Rock art, Kealduff, Co. Kerry
Co. Kerry |
Settlement Sites
On a boulder-scattered slope above the River Behy valley in south Kerry, a slab of rock carries a small but intricate set of prehistoric carvings, most of it swallowed by peat.
Only the southern portion of the outcrop breaks free of the bog, offering a relatively smooth surface roughly 1.6 metres by 2 metres on which the markings are visible. It is, in one sense, a fragment of something much larger, and the larger part may never be fully seen.
The exposed section holds a vocabulary of motifs familiar from prehistoric rock art across Atlantic Europe: cup-and-ring marks, which are exactly what they sound like, small circular depressions hammered into the rock surface and surrounded by one or more incised rings, and plain cupmarks, which are the depressions without the rings. At Kealduff, two of the cup-and-ring marks carry radial grooves cutting outward from the cup through the rings, and one has an additional groove that curves away from the outer ring and ends in a separate cupmark, as though the carver was linking one motif to another across the stone. A third cupmark sits within a grooved arc rather than complete rings. What sets this surface apart from more straightforward examples is a long, meandering groove that wanders across the rock before terminating in an oval pocked area, itself surrounded by further grooves and patches of pocking. The effect is less formal, more restless, than the concentric geometry of the cup-and-ring marks nearby.
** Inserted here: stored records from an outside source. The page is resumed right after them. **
Monoclinic Rh3Co3Ru2 from first principles

This crystal was built from Rh3Co5 (P2/m; itself made from Co by substitution) by replacing 40% of the Co by Ru in an ordered pattern.

We optimised the atoms and lattice with plane-wave r2SCAN in VASP, keeping the symmetry. For comparison we relaxed it with PBEsol (VASP) and the machine-learned potential SevenNet-0.

Computing times, on virtual CPUs of a shared Intel Xeon server
Method | k-points | One run
r2SCAN (VASP) | 9×14×5 | not given
r2SCAN (GPAW) | 9×14×5 | 46 min on 8 CPUs
PBEsol (VASP) | 9×14×5 | not given
SevenNet-0 | n/a | under 1 s on 1 CPU
PBEsol+DMFT (w2dynamics) | 14×8×4 | not given
One run is the wall time to compute the 8-atom cell from scratch, at fixed geometry with those k-points, plus any analysis of its bands, orbitals and charges, which differs between methods. DMFT's k-points and times are for primitive cells, which can have fewer atoms, and one run covers its bands and all the iterations of its loop.

r2SCAN tends to overstate a metal's moments. The density of states is a broadened average over interpolated bands, and can be 20% or more from the value at the Fermi level itself. The spins were started parallel, and another order may lie lower.

data_Rh3Co3Ru2
_symmetry_space_group_name_H-M 'P2/m'
_symmetry_Int_Tables_number 10
_cell_length_a 4.546
_cell_length_b 2.658
_cell_length_c 8.77
_cell_angle_alpha 90
_cell_angle_beta 101.43
_cell_angle_gamma 90
loop_
_atom_site_label
_atom_site_fract_x
_atom_site_fract_y
_atom_site_fract_z
Ru1 0 0 0
Co1 0.2483 0.5 0.2475
Ru2 0.5 0 0.5
Co2 0.5 0.5 0
Rh1 0.7399 0 0.245
Rh2 0 0.5 0.5

At 0 K, SevenNet-0 finds no imaginary vibration in a supercell of 64 atoms. In r2SCAN it is unstable against its elements.

Formation energy (eV/atom): r2SCAN gives 0.146, PBEsol gives 0.124, SevenNet-0 gives 0.097
Spin moment per atom (μB): r2SCAN gives 1.19, PBEsol gives 0.39
Volume per atom (Å³): r2SCAN gives 12.98, PBEsol gives 12.28, SevenNet-0 gives 12.90
Bulk modulus (GPa): SevenNet-0 gives 244
Density of states within 0.4 eV of E_F (states/eV per atom): r2SCAN gives 1.22, PBEsol gives 1.42

It has no band gap in r2SCAN, and the states at the Fermi level are mainly Co d, Rh d and Ru d. Dynamical mean-field theory (PBEsol+DMFT in w2dynamics; U = 7.3 eV and J = 0.88 eV on Co d; U = 4.5 eV and J = 0.67 eV on Rh d; U = 4.7 eV and J = 0.62 eV on Ru d) describes the paramagnet at 600 K. Such results depend on U and J. The paramagnet is a Fermi liquid. It has a mass enhancement of 1.8 and unscreened d moments of up to 0.7 μB.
Trigonal CsAcSSe from first principles

The starting structure is a calculated one from the Alexandria database (agm005181118).

We optimised the atoms and lattice with plane-wave r2SCAN in our DFT code, keeping the symmetry. We then ran the hybrid HSE06 (VASP) on the result. For comparison we relaxed it with PBEsol (our DFT code) and the machine-learned potential SevenNet-l3i5+D3(BJ).

Computing times, on virtual CPUs of a shared AMD EPYC server
Method | k-points | One run
r2SCAN (our DFT code) | 8×8×8 | 98 s on 1 CPU
PBEsol (our DFT code) | 8×8×8 | 52 s on 1 CPU
MGGAC (VASP) | 8×8×8 | not given
LAK (VASP) | 8×8×8 | not given
HSE06 (VASP) | 4×4×4 | not given
RS-DDH (our DFT code) | 4×4×4 | 66 s on 2 CPUs
SevenNet-l3i5+D3(BJ) | n/a | under 1 s on 1 CPU
One run is the wall time to compute the 4-atom cell from scratch, at fixed geometry with those k-points, plus any analysis of its bands, orbitals and charges, which differs between methods. One run of RS-DDH (our DFT code) leaves out the run for its permittivity.

Spin-orbit coupling is left out of the properties listed below, though the crystal holds Ac. The formation energy's elemental references include the S8 molecule.

The crystal is trigonal (R3m). Its primitive cell in extended XYZ format, in Å:
4
Lattice="2.262 3.9179 0 -2.262 3.9179 0 0 -2.6119 8.3939" pbc="T T T"
S 0 0 5.757
Se 0 2.612 2.493
Cs 0 5.224 8.381
Ac 0 5.224 4.235

Cs has 3 S at 3.70 and 3 Se at 3.62 Å; Ac has 3 S at 3.02 and 3 Se at 3.14 Å.

Property | r2SCAN | HSE06 | PBEsol | SevenNet-l3i5+D3(BJ)
Band gap (eV) | 3.08 | 3.56 | 2.55 | n/a
Formation energy (eV/atom) | −2.126 | n/a | −1.822 | −1.755
Volume per atom (Å³) | 37.19 | n/a | 35.58 | 35.30
Mean static permittivity | 10.9 | n/a | 11.9 | n/a
Bulk modulus (GPa) | n/a | n/a | 32 | 28
Harmonic-mean electron mass (m_e) | 0.585 | n/a | 0.556 | n/a
Mean electronic permittivity | 4.30 | n/a | 4.90 | n/a
Shear modulus (GPa) | n/a | n/a | 15 | 14
Debye temperature from elasticity (K) | n/a | n/a | 168 | 160

In r2SCAN the gap is indirect; the valence edge is mainly Se p and S p; the conduction edge is mainly Ac d.

At 0 K, r2SCAN finds no imaginary vibration at the zone centre.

La2TiGeO7 (Cmc21)

The starting structure is that of La2Ti2O7 (Cmc2_1), with half of the Ti replaced by Ge in one ordered arrangement.

Method
VASP relaxed the cell in r2SCAN, with PBE PAW potentials (O, Ti_sv, Ge_d, La), a 520 eV cutoff, Gaussian smearing of 0.02 eV. A copy was also relaxed with PBEsol (VASP).

Computing times, on virtual CPUs of a shared Intel Xeon server
Method | k-points | One run
r2SCAN (VASP) | 5×4×5 | 3.6 min on 12 CPUs
PBEsol (VASP) | 5×4×5 | 5.6 min on 4 CPUs
One run is the wall time to compute the 22-atom cell from scratch, at fixed geometry with those k-points, plus any analysis of its bands, orbitals and charges, which differs between methods.

A machine-learned potential finds that this structure, once disturbed, distorts and gains at least 6 meV per atom.

Structure
{"space_group": "Cmc21 (No. 36)", "abc_angstrom": [3.911, 25.403, 5.494], "angles": [90, 90, 90], "sites": [["O", "4a", 0, 0.2157, 0.0735], ["O", "4a", 0, 0.1128, 0.9813], ["O", "4a", 0, 0.6523, 0.2575], ["O", "4a", 0, 0.4496, 0.2443], ["O", "4a", 0, 0.0071, 0.0241], ["O", "4a", 0, 0.0961, 0.4509], ["O", "4a", 0, 0.2029, 0.5496], ["Ti", "4a", 0, 0.0593, 0.7609], ["Ge", "4a", 0, 0.161, 0.2856], ["La", "4a", 0, 0.2957, 0.3185], ["La", "4a", 0, 0.5548, 0.2495]]}

Properties
Band gap (eV): r2SCAN gives 2.95, PBEsol gives 2.56
Formation energy (eV/atom): r2SCAN gives −3.239, PBEsol gives −3.049
Volume per atom (Å³): r2SCAN gives 12.40, PBEsol gives 12.24
Harmonic-mean electron mass (m_e): r2SCAN gives 2.955, PBEsol gives 2.833

In r2SCAN the gap is indirect; the valence edge is mainly O p; the conduction edge is mainly Ti d.

Stability
At 0 K, the machine-learned potential MACE-MPA-0 finds it unstable, with imaginary vibration in a supercell of 44 atoms (down to 101i cm⁻¹).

The site sits at around 151 metres above sea level on a northeast-facing slope of well-grazed mountain heath, with open views down toward the River Behy valley. It has been formally recorded but not reliably located in the field, and there is some possibility that it has been assigned a duplicate reference corresponding to another recorded point roughly 25 metres to the north. The peat that covers most of the outcrop makes confident identification difficult, and the decorated surface that does remain exposed is easy to miss against the general scatter of rock and boulder on the surrounding heath.